Putting it All Together
With core MD5 algorithm out of the way we need to actually calculate the hash of something. Let’s do that now.
pub fn main() !void {
var gpa = std.heap.GeneralPurposeAllocator(.{}){};
var alloc = gpa.allocator();
defer _ = gpa.deinit();
const msg = "message digest";
const msgDigest = try calcMD5(msg, alloc);
defer _ = alloc.free(msgDigest);
for (msgDigest) |ch| {
try std.io.getStdOut().writer().print("{x:0>2}", .{ch});
}
try std.io.getStdOut().writer().print("\n", .{});
}
But does this 💩 work? Let’s compare to a known good implementation md5sum
:
$ echo -n 'message digest' | md5sum
f96b697d7cb7938d525a2f31aaf161d0 -
$ zig run md5.zig
f96b697d7cb7938d525a2f31aaf161d0
Yay 🎉 it worked 🏆!
Conclusion
In this post we implemented the MD5 hashing algorithm in Zig. We wrote a very barebones unoptimized version.

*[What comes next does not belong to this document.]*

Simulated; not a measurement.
{"formula": "Sr2MnTe3", "space_group": "Pnma", "property": "effective masses", "method": {"name": "r²SCAN+rVV10 without spin–orbit coupling or phonons, as the bare bands' conductivity masses, averaged over each edge's carriers at 300 K", "program": "The DFT code and BoltzTraP2 26.3.1", "known_error": "We have no test on magnets, whose masses depend strongly on the functional."}, "notes": ["A carrier's mass is the harmonic mean over directions.", "The distance to the next band is the least at one k-point, among the states within 0.1 eV of the edge.", "Spin–orbit coupling on its heavy atoms can change the masses markedly.", "The moments are held in their order, which a real crystal may have lost at 300 K. Another order, even of nearly the same energy, can halve or double a heavy mass.", "The remaining notes are on the crystal's structure and ground state.", "Without a U, the gap in r²SCAN+rVV10 of a compound with moments on an open d shell can be several times too narrow.", "With spin–orbit coupling a gap in r²SCAN+rVV10 is usually too narrow, so it needn't be nearer the real one than the gap without.", "r²SCAN+rVV10 can choose the wrong magnetic order, or give one to a crystal that really has none."], "caution": "The crystal's structure or ground state is in some doubt; see the notes after the results.", "values": {"electron_mass_mₑ": 0.75, "electron_masses_by_direction_mₑ": {"along b": 0.44, "along a": 1.1, "along c": 1.1}, "electron_density_of_states_mass_mₑ": 0.72, "effective_density_of_conduction_states_at_300_K_per_cm3": 1.5e+19, "distance_to_the_next_conduction_band_of_its_spin_eV": 0.02, "hole_mass_mₑ": 1.6, "hole_masses_by_direction_mₑ": {"along c": 1.0, "along a": 1.8, "along b": 2.8}, "hole_density_of_states_mass_mₑ": 1.4, "effective_density_of_valence_states_at_300_K_per_cm3": 4e+19, "distance_to_the_next_valence_band_of_its_spin_eV": 0.0}, "structure": {"cell": {"a": 9.435, "b": 4.551, "c": 18.402}, "sites": [["Sr", "4c", 0.0753, 0.25, 0.2139], ["Sr", "4c", 0.2464, 0.25, 0.9619], ["Mn", "4c", 0.128, 0.25, 0.6361], ["Te", "4c", 0.0115, 0.25, 0.4019], ["Te", "4c", 0.191, 0.25, 0.7788], ["Te", "4c", 0.3839, 0.25, 0.5719]], "relaxed_in": "r²SCAN+rVV10", "starting_structure": "a calculated one from the Alexandria database"}, "ground_state": {"method": "r²SCAN+rVV10", "program": "dft", "energy_above_hull_meV_per_atom": 41, "magnetic_order": "antiferromagnetic"}, "notes_on_the_results": {"notes": ["The magnetic cell is twice as large as the crystal's primitive cell. That folds the bands, so the next band can be the same one, brought from another wavevector.", "The remaining notes are on the crystal's structure and ground state.", "The ground state's band edges weren't searched for again with spin–orbit coupling, so its gap with that may be too wide."]}, "run_times": {"this_property": ["r²SCAN+rVV10 single point with band energies, 9 runs (48 atoms, 24 k-points, spin-polarised): from 2.5 min (bands at 20 k-points) to 12 min (bands at 160 k-points) on 16 vCPUs (AMD EPYC), summing to 70 min.", "BoltzTraP2, band interpolation and Boltzmann transport (48 atoms, 30 bands, 478 irreducible k-points): 12 s on 4 vCPUs (AMD EPYC).", "Together these used 19 vCPU-hours."]}}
"mean_absolute_difference_in_changes_between_members_as_percent_of_their_mean_size": 32.0}, "ωB97M-V against r²SCAN+rVV10": {"on_each_member's_sign": {"agree": 3, "disagree": 0}, "on_each_pair's_order": {"agree": 2, "disagree": 0, "too_close_to_tell": 1}, "mean_difference": 0.00333, "mean_absolute_difference_as_percent_of_the_mean_size": 2.0, "mean_absolute_difference_in_changes_between_members_as_percent_of_their_mean_size": 7.1}, "RPBE against r²SCAN+rVV10": {"on_each_member's_sign": {"agree": 0, "disagree": 4}, "on_each_pair's_order": {"agree": 1, "disagree": 2, "too_close_to_tell": 3}, "mean_difference": 1.23, "mean_absolute_difference_as_percent_of_the_mean_size": 126.1, "mean_absolute_difference_in_changes_between_members_as_percent_of_their_mean_size": 109.7}}}, {"quantity": "the reaction energy, in eV", "methods_and_checks": ["A model of a step in thermal atomic layer etching. Materials and reagents are varied systematically, so this pair needn't be a known or workable etch. A star marks what is bound to the surface. Each gas is the one written molecule, though some would condense or form dimers, as those of Al and Ga do strongly. Plane-wave PAW DFT on slabs in the DFT code, with no zero-point terms. A learned potential proposed the structures, r²SCAN+rVV10 converged them, and any other method is a single point on those. This sort of step hasn't been checked against measurements on surfaces. RPBE has no dispersion term, so can put a state that dispersion binds, as it does a large adsorbed molecule, far too high. The methods' agreement is therefore also counted without it. A search with twice the effort and another seed led DFT to a highest saddle or a product over 0.1 eV lower in 8 of 28 repeated cases (by up to 1.19 eV), and to another sort of outcome in 3. On bare oxides alone, it found a lower one in 4 of 7."], "members": [{"member": "amorphous SiO₂ with 1.4 free OH per nm²", "note": "O* + Htfac → O–H* + tfac*. tfac is trifluoroacetylacetonate. The reacting Si is in a strained three-membered ring, so it's probably more reactive than most of a silica surface. It's on the prepared surface, which can rebuild to a lower form. The surface after is in the lowest form that was found, and not the path's own. In that form the metal atom has moved by 1.4 Å, and the value includes that. Its own record lists a doubt.", "r²SCAN+rVV10": -1.51, "rev-vdW-DF2": -1.2, "RPBE": -0.15, "HSE06-D3(BJ)": -1.49, "ωB97M-V": -1.53}, {"member": "bare bixbyite In₂O₃(111)", "note": "O* + Htfac → O–H* + tfac*. tfac is trifluoroacetylacetonate. The surface after is in the lowest form that was found, and not the path's own.", "r²SCAN+rVV10": -2.27, "rev-vdW-DF2": -1.6, "RPBE": -0.1, "HSE06-D3(BJ)": -2.04, "ωB97M-V": -2.38}, {"member": "bare wurtzite ZnO(10-10)", "note": "O* + Htfac → O–H* + tfac*. tfac is trifluoroacetylacetonate. The surface after is in the lowest form that was found, and not the path's own. Its own record lists a doubt.", "r²SCAN+rVV10": -2.49, "rev-vdW-DF2": -2.06, "RPBE": -0.97, "HSE06-D3(BJ)": -2.36, "ωB97M-V": -2.6}, {"member": "bare α-MoO₃(010)", "note": "O* + Htfac → O–H* + tfac*. tfac is trifluoroacetylacetonate. HSE06-D3(BJ) is less sure here. Its own record lists a doubt.", "r²SCAN+rVV10": 0.13, "HSE06-D3(BJ)": 0.34, "rev-vdW-DF2": 0.37, "RPBE": 1.9}], "agreement": {"margin": 0.03, "all methods but RPBE": {"on_each_member's_sign": {"agree": 4, "disagree": 0}, "on_each_pair's_order": {"agree": 6, "disagree": 0}}, "all methods": {"on_each_member's_sign": {"agree": 4, "disagree": 0}, "on_each_pair's_order": {"agree": 5, "disagree": 1}}, "rev-vdW-DF2 against r²SCAN+rVV10": {"on_each_member's_sign": {"agree": 4, "disagree": 0}, "on_each_pair's_order": {"agree": 6, "disagree": 0}, "mean_difference": 0.413, "mean_absolute_difference_as_percent_of_the_mean_size": 25.8, "mean_absolute_difference_in_changes_between_members_as_percent_of_their_mean_size": 16.4}, "HSE06-D3(BJ) against r²SCAN+rVV10": {"on_each_member's_sign": {"agree": 4, "disagree": 0}, "on_each_pair's_order": {"agree": 6, "disagree": 0}, "mean_difference": 0.148, "mean_absolute_difference_as_percent_of_the_mean_size": 9.2, "mean_absolute_difference_in_changes_between_members_as_percent_of_their_mean_size": 8.2}, "ωB97M-V against r²SCAN+rVV10": {"on_each_member's_sign": {"agree": 3, "disagree": 0}, "on_each_pair's_order": {"agree": 3, "disagree": 0}, "mean_difference": -0.08, "mean_absolute_difference_as_percent_of_the_mean_size": 3.8, "mean_absolute_difference_in_changes_between_members_as_percent_of_their_mean_size": 9.2}, "RPBE against r²SCAN+rVV10": {"on_each_member's_sign": {"agree": 4, "disagree": 0}, "on_each_pair's_order": {"agree": 5, "disagree": 1}, "mean_difference": 1.71, "mean_absolute_difference_as_percent_of_the_mean_size": 106.6, "mean_absolute_difference_in_changes_between_members_as_percent_of_their_mean_size": 31.1}}}]}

A future project for the reader could be improving the implementation to only allocate the padding in the final blocks of a hashed message.
In case you have issues reproducing/compiling the code here, then try downloading md5.zig and compiling.
NB: The code in this post’s text is licensed under the GNU Public License Version 3 or any later version at your choice.